Our response to a survivor’s disclosure is an important part of their experience. Let them lead the conversation and share as much or as little information as they feel comfortable. You may be the first person they’ve told, and how you react matters. Think about your words. If you have a question, are you asking because it is necessary to learn the information or because you are curious? Focus on keeping the survivor’s feelings and concerns at the center of the conversation. Requesting more details may be triggering to a survivor, making them feel they have to explain themselves or justify their feelings.
What can I do?
Try not to introduce new words into the conversation; mirror the language the survivor is using. For example, if the survivor has not labeled their experience as sexual assault, it is important we do not label it for them. What words did the survivor use?
As the survivor shares their feelings about their experience with you, you can help normalize their reaction. There is no right way to feel or behave after an incident of sexual violence. Whatever their reaction, they deserve respect and validation.
What can I say?
Keep in mind that the following statements are suggestions, not scripts. It is important to find words that feel authentic to you. Listen to what the person has said and respond honestly, using the suggestions below to inform your response.
“Thank you for trusting and sharing with me.”
“I believe you.”
“No one should have to go through that.
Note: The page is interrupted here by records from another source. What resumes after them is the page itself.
Estimates from a network trained on simulations for real and hypothetical materials.

LaPt₂Mg [R3̄m] was studied in ML-r2SCAN, where its absorption cross section per unit volume of a small sphere in water from 400 to 700 nm equals 17.0 μm²/μm³.
Nb6NiAl2 [P-62m] was studied in ML-r2SCAN, where its absorption cross section per unit volume of a small sphere in water from 400 to 700 nm equals 11.4 μm²/μm³.
Within ML-r2SCAN, Ho₄NiCo₃ [Pm] is found to have an absorption cross section per unit volume of a small sphere in water from 400 to 700 nm of 14.8 μm²/μm³.
SmPd₂Ga [Pnma] was studied in ML-r2SCAN, where its absorption cross section per unit volume of a small sphere in water from 400 to 700 nm equals 16.9 μm²/μm³.
Within ML-r2SCAN, SrCaCuGa [Amm2] is found to have an absorption cross section per unit volume of a small sphere in water from 400 to 700 nm of 36.4 μm²/μm³.
Within ML-r2SCAN, Mg₆PdZn₅ [P2/m] is found to have an absorption cross section per unit volume of a small sphere in water from 400 to 700 nm of 8.62 μm²/μm³.
CoLi₂Al [I4/mmm] was studied in ML-r2SCAN, where its absorption cross section per unit volume of a small sphere in water from 400 to 700 nm equals 20.4 μm²/μm³.
Within ML-r2SCAN, La3Ir2Pd [P4/mmm] is found to have an absorption cross section per unit volume of a small sphere in water from 400 to 700 nm of 14.4 μm²/μm³.
Ba₂Ag₂Ga₃ [C2/m] was studied in ML-r2SCAN, where its absorption cross section per unit volume of a small sphere in water from 400 to 700 nm equals 20.1 μm²/μm³.
Within ML-r2SCAN, Au₂RhIn [P4/mmm] is found to have an absorption cross section per unit volume of a small sphere in water from 400 to 700 nm of 14.8 μm²/μm³.
Sr₂PdRhAl₄ [Amm2] was studied in ML-r2SCAN, where its absorption cross section per unit volume of a small sphere in water from 400 to 700 nm equals 28.9 μm²/μm³.
Ba₂AgAu₂ [Cmcm] was studied in ML-r2SCAN, where its absorption cross section per unit volume of a small sphere in water from 400 to 700 nm equals 35.0 μm²/μm³.
Within ML-r2SCAN, Er₂Ta₃Mn₄Nb₆Cu₃ [Cm] is found to have an absorption cross section per unit volume of a small sphere in water from 400 to 700 nm of 12.4 μm²/μm³.
Ca₉Zn₄Ga₁₂Pd₂ [C2/m] was studied in ML-r2SCAN, where its absorption cross section per unit volume of a small sphere in water from 400 to 700 nm equals 17.3 μm²/μm³.
Within ML-r2SCAN, Y₄Ag₂Sn₈Pd₃Ru₃ [P4̄m2] is found to have an absorption cross section per unit volume of a small sphere in water from 400 to 700 nm of 18.7 μm²/μm³.
Within ML-r2SCAN, Cr₂ZrGe [Cmcm] is found to have an absorption cross section per unit volume of a small sphere in water from 400 to 700 nm of 12.5 μm²/μm³.
Within ML-r2SCAN, Mg₆Ti₁₅Mo₂ [C2/m] is found to have an absorption cross section per unit volume of a small sphere in water from 400 to 700 nm of 13.8 μm²/μm³.
Nb₂RhHf₂ [C2/m] was studied in ML-r2SCAN, where its absorption cross section per unit volume of a small sphere in water from 400 to 700 nm equals 13.3 μm²/μm³.
Within ML-r2SCAN, Pd₂Y₅ [C2/c] is found to have an absorption cross section per unit volume of a small sphere in water from 400 to 700 nm of 23.8 μm²/μm³.
Within ML-r2SCAN, Ca₂IrSn₈ [P4/mmm] is found to have an absorption cross section per unit volume of a small sphere in water from 400 to 700 nm of 11.8 μm²/μm³.
Co₆BeSi₁₂ [Cm] was studied in ML-r2SCAN, where its absorption cross section per unit volume of a small sphere in water from 400 to 700 nm equals 11.1 μm²/μm³.
Within ML-r2SCAN, Zr₂Ir₃Ge [R3̄m] is found to have an absorption cross section per unit volume of a small sphere in water from 400 to 700 nm of 12.4 μm²/μm³.
Within ML-r2SCAN, Y₄Rh₂Zn₅ [P2/m] is found to have an absorption cross section per unit volume of a small sphere in water from 400 to 700 nm of 21.8 μm²/μm³.
Within ML-r2SCAN, Ni₃CuSi₂ [Pmc2₁] is found to have an absorption cross section per unit volume of a small sphere in water from 400 to 700 nm of 17.4 μm²/μm³.
Within ML-r2SCAN, ScSiSn₄ [Cmcm] is found to have an absorption cross section per unit volume of a small sphere in water from 400 to 700 nm of 9.7 μm²/μm³.
Within ML-r2SCAN, Ca2AlGe2 [P4/mbm] is found to have an absorption cross section per unit volume of a small sphere in water from 400 to 700 nm of 13.2 μm²/μm³.
Sr2Pd4InAl [P-3m1] was studied in ML-r2SCAN, where its absorption cross section per unit volume of a small sphere in water from 400 to 700 nm equals 34.8 μm²/μm³.
Ir₄Pd₂Ca₅ [P2/m] was studied in ML-r2SCAN, where its absorption cross section per unit volume of a small sphere in water from 400 to 700 nm equals 16.7 μm²/μm³.
Within ML-r2SCAN, ScMgNi [P6₃/mmc] is found to have an absorption cross section per unit volume of a small sphere in water from 400 to 700 nm of 18.0 μm²/μm³.
Al₃FeSnMo₄Pt₃ [P3̄] was studied in ML-r2SCAN, where its absorption cross section per unit volume of a small sphere in water from 400 to 700 nm equals 10.7 μm²/μm³.
MgRh₄Ge₆ [I4̄2m] was studied in ML-r2SCAN, where its absorption cross section per unit volume of a small sphere in water from 400 to 700 nm equals 9.5 μm²/μm³.
BaSr₆Mn₆Zn₈ [Immm] was studied in ML-r2SCAN, where its absorption cross section per unit volume of a small sphere in water from 400 to 700 nm equals 28.1 μm²/μm³.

I’m sorry this happened.”
“How are you feeling right now?”
“You’ve mentioned X, Y, and Z. What is it helpful for you to talk about?”
“I noticed you started talking faster when you mentioned A. How do you feel about that right now?
“It’s understandable that it is difficult to make sense of what happened.”
“I believe that everyone deserves to have their boundaries respected, and that it’s not your fault if someone else makes decisions to cross that line.”
“It’s okay to feel [emotion they've shared].”